In her defence, Check had expressed remorse and provided several letters of support from friends and employers.

“You are intelligent, your parents ask for leniency,” JP Newnham said.

JP Whitta said they were two very serious offences, each with a maximum of 10 years’ imprisonment.

“Burglary is an invasion.”

JP Whitta said close to $40,000 of property was taken in both burglaries.  

Just over $2000 in stock still had been unrecovered that had been reported stolen from Fave Designs, and $24,000 in reported stolen stock from South Seas International was still unrecovered.

JP Whitta said the burglaries were highly premeditated.

“You took tools, at Fave Designs you tried to enter three times, at South Sea you took 348 items.

“The businesses have been left hurt; one of the owners has struggled to sleep and pay bills.”

JP Whitta said Check would do well to feel how it would feel if it was done to her.

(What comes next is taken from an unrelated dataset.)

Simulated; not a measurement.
{"material": "amorphous SiO₂/largely crystalline HfO₂ with an oxide layer of 50% Ca and 50% Dy", "family": "dipole layers between amorphous silica and largely crystalline hafnia", "design": {"dopant": "Ca", "codopant": "Dy", "share": 50}, "added_cations_1e14_per_cm2": {"Ca": 3.63, "Dy": 3.63}, "method": "Learned potentials made this structure. NEP89 quenched the two films, and PET-MAD relaxed them, and then, with every mass set to 25 u, melted the middle of the stack at 5000 K, held it at 3200 K for 4.5 ps, cooled it to 1400 K in 9 ps and then to 100 K, and relaxed it. r²SCAN in our DFT code at 500 eV (PAW, Γ point, dipole correction) then relaxed it for up to 12 steps, towards 0.12 eV/Å. Atoms tagged 0 stayed where the potentials put them, and those tagged 2 moved as one body. The undoped stacks' and crystalline oxides' values were calculated beforehand in our DFT code, with the same PAW files. A threshold shift is the vacuum step of a blank, which is the same stack with a layer of HfO₂, less this stack's. The learned potential is poor for open 4f shells, so it melted Y in place of Dy, and only the DFT relaxation tells the two apart. There Dy is trivalent, with its 4f electrons held in the core, so their levels are left out of the gap.", "check_against_measurements": "This method missed its check: for six elements, differences between mean shifts were 0.32 V off, where 0.25 was allowed and predicting no change gives 0.44. That supports a large change's direction, and not its size. The other quantities are unchecked. No measured shift was compared for Ca. Measured with Dy alone, in other stacks: about −0.25 V from a 1 nm cap, of which an unknown share reached the interface (Van Elshocht et al., Journal of Vacuum Science and Technology B 27, 209, 2009).", "limits": "There is no silicon channel, gate metal or fixed charge, and the layer was put at the interface by hand. The potentials have no explicit long-range electrostatics. PET-MAD's energies favour large dipoles more than r²SCAN's do, so it probably exaggerates differences between layers. The slab's free faces can set its gap. The melt's height is fixed by an assumed volume for each oxide, which the added thickness mostly repeats.", "note": "This is one small glass. Its step scatters from glass to glass by 0.6 to 1.2 V, depending on the layer, so only the mean of many is a prediction. A state's shares are as our DFT code divides it among the atoms, and another division would give other shares.", "caution": "Some of these results are doubtful; see the notes after them.", "zero_of_the_shifts": "The blank only adds HfO₂ to HfO₂, which should shift nothing, yet its vacuum step lies 0.26 ± 0.05 V from that of the stack with no layer, for an unknown cause. So the zero of these shifts is unsure by about that much, and those from the blank were mostly more negative than the measured ones.", "threshold_shift_of_all_cells_V": {"mean": -0.68, "standard_error": 0.082, "cells": 128, "mean_from_the_stack_with_no_layer": -0.415}, "r2SCAN": {"vacuum_step_hafnia_less_silica_eV": -1.33, "slab_gap_eV": 4.317, "highest_filled_state_shares": {"O": 0.94, "Si": 0.0, "Hf": 0.04, "Dy": 0.02, "Ca": 0.0}, "lowest_empty_state_shares": {"O": 0.4, "Si": 0.0, "Hf": 0.6, "Dy": 0.0, "Ca": 0.0}, "threshold_shift_V": -0.576, "largest_force_left_eV_per_angstrom": 1.351, "dopants": {"Ca": {"effective_coordination_number": 4.65, "oxygen_bond_angstrom": 2.33, "share_of_its_oxygens_on_Si": 0.94, "share_of_its_oxygens_on_Hf": 0.24}, "Dy": {"effective_coordination_number": 5.05, "oxygen_bond_angstrom": 2.219, "share_of_its_oxygens_on_Si": 0.37, "share_of_its_oxygens_on_Hf": 0.68}}, "Si_O_Si_bridges": 41, "oxygens_on_one_Si": 15, "O_O_bonds": 0}, "structure_from_the_learned_potentials": {"cell_angstrom": [10.5, 10.5, 29.0], "elements": "O O O O O Si O Si O O O O Si O Si O Si O Si O O O O Si O Si Si Si O Si O O O Si O Si Si O Si Si O O Si O O Si O Si O O O O O O O Si Si O O O O Si O O O O O O Si O O Si O Hf O O O O Hf Hf O O Hf O O Hf O O Hf O Hf O O O O O Hf O Hf O O O O O O O Hf O O O Hf Hf Hf O O Hf O Hf Hf O O O Hf Hf Hf O O O O O O Hf Hf Hf O O Hf O O O O O O Hf O O O Dy O Ca Ca Dy O Dy O Ca O O O Dy Ca O", "tags": "000101110101011001100000000101101110000000101101110011000101111110111101122221211211221121212222121122221221211221121212221111222112111211111212111111111111111111", "positions_angstrom": [[1.98, 3.914, 7.988], [7.871, 2.614, 8.106], [5.545, 5.747, 6.61], [4.512, 6.536, 9.428], [4.013, 0.08, 6.03], [2.259, 10.153, 14.988], [1.821, 2.263, 11.758], [8.048, 7.7, 14.132], [9.98, 6.447, 5.228], [5.223, 9.088, 12.829], [4.756, 4.007, 8.377], [7.46, 7.626, 12.523], [0.583, 4.335, 8.717], [5.961, 8.542, 10.508], [0.712, 5.784, 11.576], [0.914, 9.46, 8.967], [7.845, 2.907, 6.491], [10.321, 0.176, 18.774], [2.448, 9.942, 9.355], [8.814, 4.104, 5.97], [8.344, 1.584, 5.655], [6.611, 7.559, 8.287], [1.002, 4.284, 5.574], [5.262, 9.753, 6.646], [1.362, 9.98, 6.454], [8.335, 0.04, 6.178], [10.143, 5.045, 6.068], [8.836, 0.859, 11.884], [5.351, 8.254, 6.022], [2.614, 3.67, 11.863], [7.796, 10.058, 11.868], [2.798, 0.661, 8.281], [9.798, 5.916, 12.335], [6.546, 8.939, 11.957], [1.696, 0.327, 13.551], [9.176, 7.733, 5.866], [5.084, 4.227, 6.808], [10.095, 8.07, 7.163], [2.203, 3.553, 6.4], [0.196, 9.522, 7.519], [6.27, 3.27, 6.24], [4.989, 9.603, 8.233], [1.432, 0.712, 12.017], [9.394, 0.018, 7.433], [8.522, 1.748, 10.596], [4.505, 4.929, 9.729], [2.123, 1.965, 6.095], [4.94, 4.947, 12.727], [3.533, 4.864, 17.874], [5.458, 4.867, 11.108], [6.756, 10.362, 6.517], [8.835, 9.25, 5.249], [4.204, 6.357, 13.028], [1.53, 4.696, 12.53], [10.26, 2.956, 8.89], [2.582, 0.539, 6.682], [6.294, 7.138, 6.74], [3.406, 8.645, 9.523], [7.734, 7.048, 6.059], [3.163, 4.263, 10.454], [8.298, 4.307, 10.076], [8.122, 1.92, 14.671], [6.301, 4.748, 13.522], [8.383, 6.3, 14.865], [2.35, 10.37, 10.961], [10.331, 5.324, 7.671], [10.382, 0.237, 11.649], [0.696, 5.149, 10.097], [8.708, 2.935, 9.446], [8.468, 1.072, 16.052], [3.7, 4.014, 5.992], [5.192, 8.159, 9.1], [7.096, 2.497, 18.184], [1.818, 7.402, 22.244], [5.316, 0.719, 23.772], [0.068, 1.032, 21.946], [5.315, 3.526, 23.71], [1.729, 0.504, 16.267], [8.819, 2.152, 22.239], [8.896, 1.477, 18.136], [8.405, 3.492, 15.014], [1.816, 0.719, 23.767], [3.602, 3.679, 19.532], [5.125, 10.078, 19.563], [5.32, 8.779, 23.718], [5.319, 7.403, 22.248], [3.423, 7.593, 17.949], [6.544, 8.208, 17.78], [3.569, 10.068, 23.343], [1.841, 7.669, 20.196], [0.07, 10.07, 23.342], [0.945, 5.795, 16.155], [3.568, 1.033, 21.952], [8.818, 5.967, 23.769], [5.313, 5.965, 23.772], [7.072, 8.811, 21.767], [5.501, 1.211, 18.479], [0.068, 6.285, 21.95], [10.483, 3.786, 19.716], [5.348, 7.58, 20.103], [1.816, 5.966, 23.765], [3.568, 6.286, 21.949], [1.814, 3.526, 23.705], [7.067, 6.287, 21.957], [9.062, 1.593, 13.314], [3.561, 3.556, 21.754], [0.065, 4.815, 23.334], [5.677, 0.441, 16.633], [0.068, 8.806, 21.764], [9.448, 8.483, 13.97], [7.327, 9.623, 16.566], [3.564, 4.816, 23.336], [5.317, 2.152, 22.243], [8.915, 4.938, 19.685], [5.41, 6.346, 15.794], [7.069, 10.069, 23.348], [5.264, 2.396, 20.13], [1.817, 2.151, 22.236], [6.943, 8.847, 19.643], [1.821, 8.777, 23.713], [8.817, 3.528, 23.708], [0.063, 3.557, 21.751], [1.945, 6.137, 17.88], [6.738, 4.804, 15.678], [0.186, 8.822, 19.55], [8.873, 2.333, 20.052], [7.066, 3.56, 21.757], [7.068, 1.037, 21.958], [8.82, 8.778, 23.721], [0.089, 2.662, 17.94], [9.114, 9.05, 16.79], [7.066, 4.817, 23.341], [7.148, 4.005, 19.536], [3.559, 8.71, 19.646], [8.818, 8.11, 20.013], [8.823, 0.72, 23.769], [1.66, 1.205, 18.226], [1.799, 2.385, 20.032], [3.858, 10.189, 14.867], [7.494, 0.011, 18.595], [5.433, 3.434, 15.952], [3.577, 8.81, 21.762], [7.072, 5.062, 17.667], [8.819, 7.405, 22.249], [5.324, 4.849, 19.758], [6.7, 1.472, 14.099], [6.873, 8.56, 14.873], [4.577, 7.977, 14.709], [1.96, 8.557, 14.982], [9.945, 8.387, 11.847], [7.698, 5.327, 11.769], [0.056, 7.857, 15.876], [1.344, 7.259, 11.56], [4.87, 1.681, 15.021], [1.59, 4.949, 19.461], [3.446, 7.96, 11.603], [0.57, 7.686, 18.002], [2.176, 10.064, 19.212], [3.602, 2.021, 18.137], [5.292, 6.297, 18.062], [10.192, 4.8, 14.509], [3.901, 3.625, 12.889]]}, "structure_after_r2SCAN": {"cell_angstrom": [10.5, 10.5, 29.0], "elements": "O O O O O Si O Si O O O O Si O Si O Si O Si O O O O Si O Si Si Si O Si O O O Si O Si Si O Si Si O O Si O O Si O Si O O O O O O O Si Si O O O O Si O O O O O O Si O O Si O Hf O O O O Hf Hf O O Hf O O Hf O O Hf O Hf O O O O O Hf O Hf O O O O O O O Hf O O O Hf Hf Hf O O Hf O Hf Hf O O O Hf Hf Hf O O O O O O Hf Hf Hf O O Hf O O O O O O Hf O O O Dy O Ca Ca Dy O Dy O Ca O O O Dy Ca O", "tags": "000101110101011001100000000101101110000000101101110011000101111110111101122221211211221121212222121122221221211221121212221111222112111211111212111111111111111111", "positions_angstrom": [[1.98, 3.914, 7.988], [7.871, 2.614, 8.106], [5.545, 5.747, 6.61], [4.493, 6.587, 9.254], [4.013, 0.08, 6.03], [2.556, 10.775, 14.55], [1.798, 2.464, 11.672], [8.323, 7.951, 13.854], [9.98, 6.447, 5.228], [5.355, 9.337, 12.793], [4.756, 4.007, 8.377], [7.581, 7.764, 12.343], [0.583, 4.335, 8.717], [5.983, 8.618, 10.475], [0.778, 5.944, 11.468], [0.914, 9.46, 8.967], [7.845, 2.907, 6.491], [10.69, 0.771, 18.349], [2.461, 9.963, 9.364], [8.814, 4.104, 5.97], [8.344, 1.584, 5.655], [6.611, 7.559, 8.287], [1.002, 4.284, 5.574], [5.262, 9.753, 6.646], [1.362, 9.98, 6.454], [8.335, 0.04, 6.178], [10.143, 5.045, 6.068], [8.865, 1.02, 11.721], [5.351, 8.254, 6.022], [2.623, 3.837, 11.795], [7.877, 10.188, 11.743], [2.798, 0.661, 8.281], [9.845, 6.033, 12.163], [6.626, 9.066, 11.866], [1.432, 0.446, 13.356], [9.176, 7.733, 5.866], [5.084, 4.227, 6.808], [10.095, 8.07, 7.163], [2.203, 3.553, 6.4], [0.196, 9.522, 7.519], [6.27, 3.27, 6.24], [4.989, 9.603, 8.233], [1.327, 0.916, 11.823], [9.394, 0.018, 7.433], [8.34, 1.97, 10.563], [4.534, 5.023, 9.666], [2.123, 1.965, 6.095], [4.934, 5.196, 12.596], [3.933, 5.575, 17.53], [5.522, 5.015, 11.024], [6.756, 10.362, 6.517], [8.835, 9.25, 5.249], [4.269, 6.599, 12.894], [1.618, 4.926, 12.484], [10.26, 2.956, 8.89], [2.582, 0.539, 6.682], [6.294, 7.138, 6.74], [3.434, 8.712, 9.647], [7.734, 7.048, 6.059], [3.203, 4.388, 10.399], [8.362, 4.526, 9.924], [8.465, 2.343, 14.236], [6.193, 4.765, 13.487], [8.516, 6.56, 14.612], [2.342, 10.538, 10.908], [10.331, 5.324, 7.671], [10.354, 0.402, 11.259], [0.776, 5.187, 10.054], [8.69, 3.084, 9.403], [8.758, 1.63, 15.67], [3.7, 4.014, 5.992], [5.181, 8.171, 9.117], [7.556, 3.107, 17.724], [2.234, 8.019, 21.759], [5.731, 1.336, 23.287], [0.483, 1.649, 21.46], [5.73, 4.143, 23.225], [2.03, 0.964, 15.904], [9.234, 2.769, 21.754], [9.298, 2.067, 17.696], [8.648, 3.934, 14.472], [2.231, 1.336, 23.282], [4.004, 4.27, 19.083], [5.499, 10.739, 18.899], [5.735, 9.396, 23.233], [5.735, 8.02, 21.764], [3.913, 8.323, 17.382], [7.03, 8.746, 17.355], [3.984, 10.685, 22.858], [2.293, 8.2, 19.647], [0.485, 10.687, 22.856], [1.335, 6.456, 15.864], [3.983, 1.65, 21.467], [9.234, 6.584, 23.284], [5.729, 6.582, 23.287], [7.488, 9.428, 21.282], [5.862, 1.949, 17.694], [0.483, 6.902, 21.465], [10.865, 4.389, 19.243], [5.74, 8.247, 19.643], [2.232, 6.583, 23.28], [3.983, 6.903, 21.464], [2.23, 4.143, 23.22], [7.483, 6.904, 21.472], [9.462, 1.816, 13.031], [3.977, 4.173, 21.27], [0.481, 5.432, 22.849], [5.927, 0.806, 16.01], [0.483, 9.423, 21.279], [9.785, 8.558, 13.548], [7.772, 10.176, 16.112], [3.979, 5.433, 22.851], [5.732, 2.769, 21.758], [9.294, 5.525, 19.261], [5.709, 6.724, 15.487], [7.485, 10.686, 22.863], [5.694, 2.976, 19.555], [2.232, 2.768, 21.751], [7.332, 9.525, 19.169], [2.237, 9.394, 23.228], [9.232, 4.145, 23.223], [0.478, 4.174, 21.266], [2.343, 6.875, 17.578], [6.994, 5.165, 15.449], [0.611, 9.452, 19.106], [9.286, 2.918, 19.602], [7.481, 4.177, 21.272], [7.484, 1.654, 21.473], [9.235, 9.395, 23.236], [0.475, 3.26, 17.448], [9.562, 9.636, 16.143], [7.482, 5.434, 22.856], [7.528, 4.555, 19.131], [4.002, 9.417, 19.153], [9.22, 8.769, 19.535], [9.238, 1.337, 23.284], [2.028, 1.801, 17.821], [2.17, 2.998, 19.585], [3.94, 11.28, 14.05], [7.888, 0.612, 18.061], [5.92, 3.546, 16.063], [3.992, 9.427, 21.277], [7.447, 5.646, 17.327], [9.235, 8.022, 21.764], [5.726, 5.452, 19.402], [7.097, 1.859, 13.55], [7.262, 8.967, 14.561], [4.97, 8.615, 14.831], [2.69, 9.113, 14.634], [9.904, 8.516, 11.309], [7.804, 5.248, 11.807], [0.624, 8.524, 15.356], [1.364, 7.433, 11.416], [5.256, 2.41, 14.325], [1.95, 5.554, 19.033], [3.371, 8.361, 11.87], [1.01, 8.454, 17.486], [2.519, 10.692, 18.87], [3.9, 2.649, 17.675], [5.719, 6.909, 17.763], [10.486, 5.276, 14.392], [3.926, 3.832, 12.802]]}, "notes_on_the_results": {"known_limit": "Where our DFT code holds a lanthanide's 4f shell in the core, it uses pslibrary's PAW files with an added f projector. That projector was set by agreement with VASP, so a repeat in VASP isn't wholly independent. "}, "run_times": ["melt and quench of 2 cells with the learned potential PET-MAD, 64 runs (162 atoms): 2,986 to 5,353 s each on 4 vCPUs (AMD EPYC, Intel Xeon).", "r²SCAN relaxation in our DFT code, 128 runs (162 atoms): 137 to 1,012 s each on 16 vCPUs (AMD EPYC, Intel Xeon).", "HSE06 single point in our DFT code, 4 runs (162 atoms): 480 to 729 s each on 16 vCPUs (AMD EPYC)."]}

“You are described as intelligent, reliable and keen to learn; it is difficult to understand your offending.

“We find it difficult to understand why you would think it was cool.”

He said he was not entirely convinced of her remorse.

There had been a starting point of two years’ jail with a 25 per cent discount for a guilty plea and 25 per cent discount for her age.

In considering a non –custodial sentence when left with 12 months, JP Whitta said two years of probation with six months of community service would be the sentence.

Check would be ordered to attend workshops as directed and not to leave the Cook Islands without permission.

She was ordered to pay $10,862 reparation and court costs of $50.

“You have avoided jail by the skin of your teeth; we worked very hard on the sentence,” JP Whitta said.

“You only get one chance; you now have a very serious conviction; it stays with you for the rest of your life.”